At their last December meeting the EU council did two things, if I understood what they did correctly which is not always obvious. One, they threw their hands up and said: “OK, we are done, we have no longer neither any capacity nor any intention to have a say in Turkey’s domestic politics.” And two, they also said: “Let’s figure out a way to switch from accession to adherence and see if Ankara raises to the bite.” Meanwhile they punted towards incoming Biden administration. In the worst of two worlds, for the EU they would have gained some time.

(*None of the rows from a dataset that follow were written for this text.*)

First-principles data

WC gives iron diboride (space group P6/mmm, hexagonal) a magnetic moment of 0.22 Bohr magnetons per atom.
LDA predicts that NbCoNi<sub>2</sub>Al<sub>4</sub> (space group P4/mmm, tetragonal) has a magnetic moment of 0.10 Bohr magnetons per atom.
rMS-RPBEl predicts that MnPtPd<sub>2</sub> (space group P4/mmm, tetragonal) has a magnetic moment of 1.12 Bohr magnetons per atom.
WC predicts that Fe<sub>3</sub>CoAl<sub>4</sub> (space group P4/mmm, tetragonal) (pressurized to 4 GPa) has a magnetic moment of 0.22 Bohr magnetons per atom.
OFR2 gives FeCo4Ga5 (space group P4/mmm) a magnetic moment of 0.19 Bohr magnetons per atom.
HSE06 gives Cs<sub>2</sub>CaMn<sub>2</sub>Te<sub>4</sub> (space group C2/m, monoclinic) (lattice fixed to that of Cs<sub>2</sub>CaCd<sub>2</sub>Te<sub>4</sub>) a magnetic moment of 1.11 Bohr magnetons per atom.
rev-vdW-DF2 predicts that VMoS<sub>2</sub>Te<sub>2</sub> (space group R3m, rhombohedral) has a magnetic moment of 0.12 Bohr magnetons per atom.
r2SCAN predicts that AgNi<sub>2</sub>IO<sub>6</sub> (space group R3, rhombohedral) (biaxial ε<sub>∥</sub> = -2%, (0001) plane) (remark: not the ground state) has a magnetic moment of 0.40 Bohr magnetons per atom.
Computed values

Q: What does rev-vdW-DF2 give for the reaction Rh(EtCp)(CO)2* + O* → Rh(CO)2* + cyclo[C(CH2CH3)(O)CHCHCHCH]* on Rh(111) (remark: the saddle is only one stage's, and another may be higher; DFT didn't follow the whole path)?
A: The length of the breaking Rh-C bond in the transition state is 2.84 angstrom, the C–O distance in the transition state, forming bond is 1.45 angstrom, the imaginary frequency of the transition state (magnitude, rigid slab) is 59 cm-1, the total net Bader charge of the adsorbed species in the TS geometry is -1.04 e and the zero-point energy correction to the forward activation energy is -0.06 eV.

DFT results

Calculations on adsorbed Rh(CH2CHCH2)(CO) on Al/Rh-terminated RhAl(110) with rev-vdW-DF2 yield a shortest Rh-Al distance (adsorbate Rh, surface Al) of 2.40 Å, a shortest Rh(adsorbate)–Rh(surface) bond length of 2.74 Å, a shortest C-Rh distance (adsorbate C, surface Rh) of 2.03 Å, a longest Rh-C bond length in the adsorbate of 2.21 Å, a longest carbon-carbon bond length in the adsorbate of 1.42 Å and an internal C-O bond length of the adsorbate of 1.18 Å.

Simulation summary

Q: What does r²SCAN give for MgPt5Si (P4/mmm)?
A: The line resistivity at 8 nm linewidth and 300 K (square cross-section, r2SCAN) is 21.5 uOhm cm.

Q: What does r²SCAN give for ZrIn3 (Pm-3m)?
A: The line resistivity at 8 nm linewidth and 300 K (square cross-section, r2SCAN) is 33.0 uOhm cm.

When Rb3K3OTe2 (Fmm2) is calculated with MACE-MPA-0 (machine-learned potential), the volume is 38.2 Å³/atom. When CdSnGeZnSe4 (Pm) is calculated with DFT (LDA) (remark: doubtful), the mean electronic relative permittivity is 11.47 and the long-wavelength refractive index (mean over directions) is 3.387. When SrPdIn (P-6m2, no. 187) is calculated with SevenNet-l3i5 (machine-learned potential) (remark: doubtful: it relaxed to a cell whose proportions differ from the given one's by over 8%; without LO-TO splitting), the top optical phonon is 115 cm-1. We ran DFT-PBEsol on LiMgLaPd2 (I-4m2, no. 119) (uniaxial [100] strain of +1.6%) and found that its density of states within about 0.2 eV of the Fermi level is 0.484 states/eV per atom, its energy relative to the unstrained cell is 0.911 meV/atom and its uniaxial stress, positive in tension is 0.954 GPa. When SrCaLaTaO6 (Cm) is calculated with WC, the calculated smallest direct gap is 3.840 eV. In the lab, As2S3 (P21/c) shows a volume of 23.14 Å³/atom (diffraction). We ran r²SCAN+D3(BJ) on As2S3 (arsenic trisulfide) (Pnma, no. 62) and found that its volume is 21.9 Å³/atom. We ran DFT-PBEsol on zeta′-Au5Sn (under uniaxial strain of +1.5% in the [0001] direction, other dimensions fixed) and found that its density of states within about 0.2 eV of the Fermi level is 0.270 states/eV per atom. We ran TASK on LaLuCu2O2Se2 (P4mm) and found that its mean electron mass is 0.31 m_e. When SrIn2I4 (C2/m) (at 1 GPa) is calculated with DD-r²SCANH+SOC, the calculated band gap is 3.28 eV. We ran DFT-HSE06 on CsKRb2Te2 (P-3m1, no. 164) and found that its calculated band gap is 2.42 eV. When ScAlO3 (scandium aluminate) (Pmn21, no. 31) is calculated with DD-PBE0, the calculated smallest direct gap is 6.940 eV. When Cs2MgPbSe3S (Cm) is calculated with DFT-PBEsol, the bulk modulus is 21 GPa.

They did. President Recep Tayyip Erdoğan dialed down the inflammatory rhetoric. Macron who needed a quick visit to the doctor for a mental health evaluation, now became “cher Emmanuel”. The seismic survey ships are pulled back to within the territorial waters. No more sabre rattling towards the East of Euphrates in Syria seems to be in the agenda. Varosha, following the joint picknicking by the Erdoğan-Bahçeli duo appears to be relegated to remain an afterthought.
The sixtyfirst round of exploratory Turkish-Greek talks are announced soon to be held in Istanbul. Foreign Minister received his German counterpart Heiko Maas and exchanged pleasantries following their meeting about the star footballer Mesut Özil. Right after that, he flew to Brussels and the EU top diplomat Borrell remained tight lipped as a tombstone concerning the human rights and freedom of speech issues in Turkey. Now, according to Çavuşoğlu, Ankara saw the abovementioned EU Council resolutions as an extended hand –rather than an affront.
Erdoğan also strayed the muscular activity away from the inquisitive eyes by dispatching his defense minister General Akar to Baghdad and Erbil. Actually, it so appears that former stop was just an excuse for the latter. Now, while intriguingly the return flight of Akar was not signalled and that no official statement made available as to the gist of his one-to-one discussions with the Barzani trio was not made public, many concurred that the visit was due to an oncoming large scale military intervention into northern Iraq.
Not so surprisingly, Erdoğan yet again for public consumption declared that “we can come (to visit) unannounced one night without a moment of notice”. New targets probably include Shengal and Makhmour. Setting up permanent bases in western Mosul to further cut Qandil’s communication and transportation lines with Rojava are in the cards. In other words, West of Mosul is the new East of Euphrates. Among the contentious files including Libya, East Med, Cyprus and Syria, Iraq is traditionally the one that does not raise any eyebrows in the West. Consider it as a private playground for Turkey. All the more so, that the main interlocutor KRG, or KDP lack thereof, does not protest, openly at least.
On the U.S. side, old Obama era foreign policy and national security hands hit the ground running one after the other. It most certainly remains to be seen how the man as perceived by Ankara the architect of “vicious” U.S. policy to support YPG - an extension of the PKK- in northern Syria Brett McGurk and former CENTCOM commander new Secretary of Defence General Austin will be see to look eye in the eye with their Turkish opposite numbers. As for the fresh secretary of state Blinken, he did not miss the opportunity to question the strategic value of partnering with Turkey during his confirmation hearing at the Senate. CIA Director Ambassador William Burns and the deputy national security advisor to the vice president Gordon are the other two whose attitude towards tackling the Turkish file that would need watching carefully.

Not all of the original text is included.